Hmm. How do I talk about this book?

If you can make it through the beginning of the book, you’ll probably be able to get through the rest of it. Maybe.

See, the thing is.. I’m not easily offended, grossed out, horrified, or taken aback. Throw the most grotesque prose at me and I’m loving it.

But Tampa was almost too much.

It didn’t just push the limits of my comfort zone, it repeatedly punched my comfort zone in the face and I could either adapt and continue reading or stop, utterly horrified. I opted to continue. It was often hard to do so. Parts of the novel are so detailed and vulgar, actively describing the act of sex. That’s nothing new to readers of any kind of dertailed romance novel or erotica, but it’s not something you often experience with literary fiction and it’s definitely NEVER involving an adult with a child. So, it’s obviously not comfortable at all.

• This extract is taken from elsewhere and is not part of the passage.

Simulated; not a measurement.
{"formula": "C10H12F6FeN4O6S2", "space_group": "P-1", "property": "band gap and magnetic moments under pressure", "method": {"name": "r²SCAN+rVV10, from cells of slightly less and more volume with the shape and atoms relaxed, at 0 K", "program": "dft", "known_error": "In our tests of r²SCAN on nine mostly stiff crystals without moments, the gap's dE/d ln V was on average 1.0 eV from the measured one and its dE/dP 7 meV per GPa, though a soft crystal's error per GPa can be many times that, and those tests say nothing of a magnet's slopes."}, "notes": ["Its molecules, chains or layers are only weakly bound to one another, so the modulus, and any slope per GPa, is rough.", "The remaining notes are on the crystal's structure and ground state.", "Without a U, the gap in r²SCAN+rVV10 of a compound with moments on an open d shell can be several times too narrow.", "r²SCAN+rVV10 can choose the wrong magnetic order, or give one to a crystal that really has none."], "caution": "Some of these results are doubtful; see the notes after them.", "values": {"gap_slope_with_pressure_meV_per_GPa": -14.8, "gap_slope_with_log_volume_eV": 0.18, "least_direct_gap_slope_with_log_volume_eV": 0.1, "log_moment_slope_with_log_volume": -0.01, "hydrostatic_bulk_modulus_GPa": 12.0}, "structure": {"cell": {"a": 6.412, "b": 8.257, "c": 8.843, "alpha": 87.36, "beta": 86.99, "gamma": 80.93}, "sites": [["Fe", "1a", 0, 0, 0], ["C", "2i", 0.1085, 0.7345, 0.4396], ["C", "2i", 0.1809, 0.3338, 0.9257], ["C", "2i", 0.2191, 0.4853, 0.8515], ["C", "2i", 0.4117, 0.8439, 0.7937], ["C", "2i", 0.4114, 0.2151, 0.3066], ["O", "2i", 0.1446, 0.9274, 0.2031], ["O", "2i", 0.2769, 0.6333, 0.1809], ["O", "2i", 0.467, 0.8065, 0.3256], ["N", "2i", 0.1436, 0.2144, 0.9863], ["N", "2i", 0.2677, 0.8874, 0.8731], ["H", "2i", 0.0715, 0.5485, 0.8064], ["H", "2i", 0.2728, 0.5626, 0.9336], ["H", "2i", 0.2798, 0.1509, 0.2862], ["H", "2i", 0.3378, 0.4592, 0.7596], ["H", "2i", 0.3646, 0.3471, 0.2857], ["H", "2i", 0.4557, 0.1913, 0.4241], ["S", "2i", 0.2701, 0.778, 0.2683], ["F", "2i", 0.0908, 0.2699, 0.5938], ["F", "2i", 0.1085, 0.8468, 0.5434], ["F", "2i", 0.1893, 0.5877, 0.5012]], "relaxed_in": "r²SCAN+rVV10", "starting_structure": "a measured one from the Crystallography Open Database"}, "ground_state": {"method": "r²SCAN+rVV10", "program": "dft", "energy_above_hull_meV_per_atom": 330, "band_gap_eV": 1.29, "magnetic_order": "ferromagnetic", "kind_of_order_is_decided_in_this_method": false}, "notes_on_the_results": {"notes": ["With 2% less and more volume (steps of 0.02 in ln V), and the shape and atoms relaxed, in the same magnetic order, the pressure changes by +0.26 and −0.22 GPa, which is a bulk modulus of 12.0 GPa. Each 1% of volume changes a by 0.55%, b by 0.32% and c by 0.17%, and the angles too.", "The r²SCAN+rVV10 gap changes by −4 meV when squeezed and by +3 meV when stretched, so dE/d ln V is 0.18 eV and dE/dP is −14.8 meV per GPa.", "The least direct gap changes by −2 meV when squeezed and by +2 meV when stretched, so its dE/d ln V is 0.10 eV and its dE/dP is −8.5 meV per GPa.", "The integral of the spin density's size, which is 0.10 μB per atom, changes by +0.03% when squeezed and by −0.02% when stretched, so d ln m/d ln V is −0.01. The net moment doesn't change.", "A slope of under 1 eV in the volume is within the method's error, so even its sign is unsure.", "The remaining notes are on the crystal's structure and ground state.", "Its volume ends 8% smaller than in the measured structure from which it began. The calculation leaves out thermal and zero-point expansion.", "The magnetic order is undecided, since the lowest states are too close to rank with confidence."]}, "run_times": {"this_property": ["r²SCAN+rVV10 relaxation in a fixed cell, 11 runs (41 atoms, 96 k-points, spin-polarised): from 34 s (1 step) to 1.8 min (8 steps) on 16 vCPUs (AMD EPYC), summing to 15 min.", "r²SCAN+rVV10 single point with band energies, 3 runs (41 atoms, 96 k-points, spin-polarised): from 33 s (bands at 81 k-points) to 49 s (bands at 82 k-points) on 16 vCPUs (AMD EPYC), summing to 2.1 min.", "Together these used 4.5 vCPU-hours."]}}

Tampa took you into the mind of Celeste, a 26 year old beautiful middle school teacher who lusts after her students. I knew what the book was about when I started reading, but I don’t think I was prepared for Celeste. She didn’t lust after teen boys in the way that I was expecting. I guess I expected her to be unhappy in her marriage and go after some guys who gave her attention and weren’t super young or boyish. But I was wrong. Celeste was literally obsessed with her sick desires and addicted to it. She broke every stereotype you could have ever had about women who sleep with underage kids. We’ve all heard about things like that happening, but I think most of us probably thought there was always some reason, some emotional reason, and we never really associate it with the same type of illness and wrongness that we do with adult males sleeping with underage kids.

Reading Tampa took me into her sick thoughts and shocked me absolutely. I was not expecting that. I almost put it down because, while I was flying through the pages, I was disgusted by every action, every thought she had, and the way she obsessed. How could I possibly enjoy reading this? It tested my limits. But it was well written and Celeste’s obsession had a certain pull to it. Would she find a boy? Would she succeed in her quest to bed him? Would she get caught? What would happen? I was intrigued.  Tampa was horrifying, sick, and was remarkable in the sense that it displayed the mind of a pedophile so well. Never in a million years would I have expected the narrator to have thought those terrible thoughts, been so driven, and so vulgar.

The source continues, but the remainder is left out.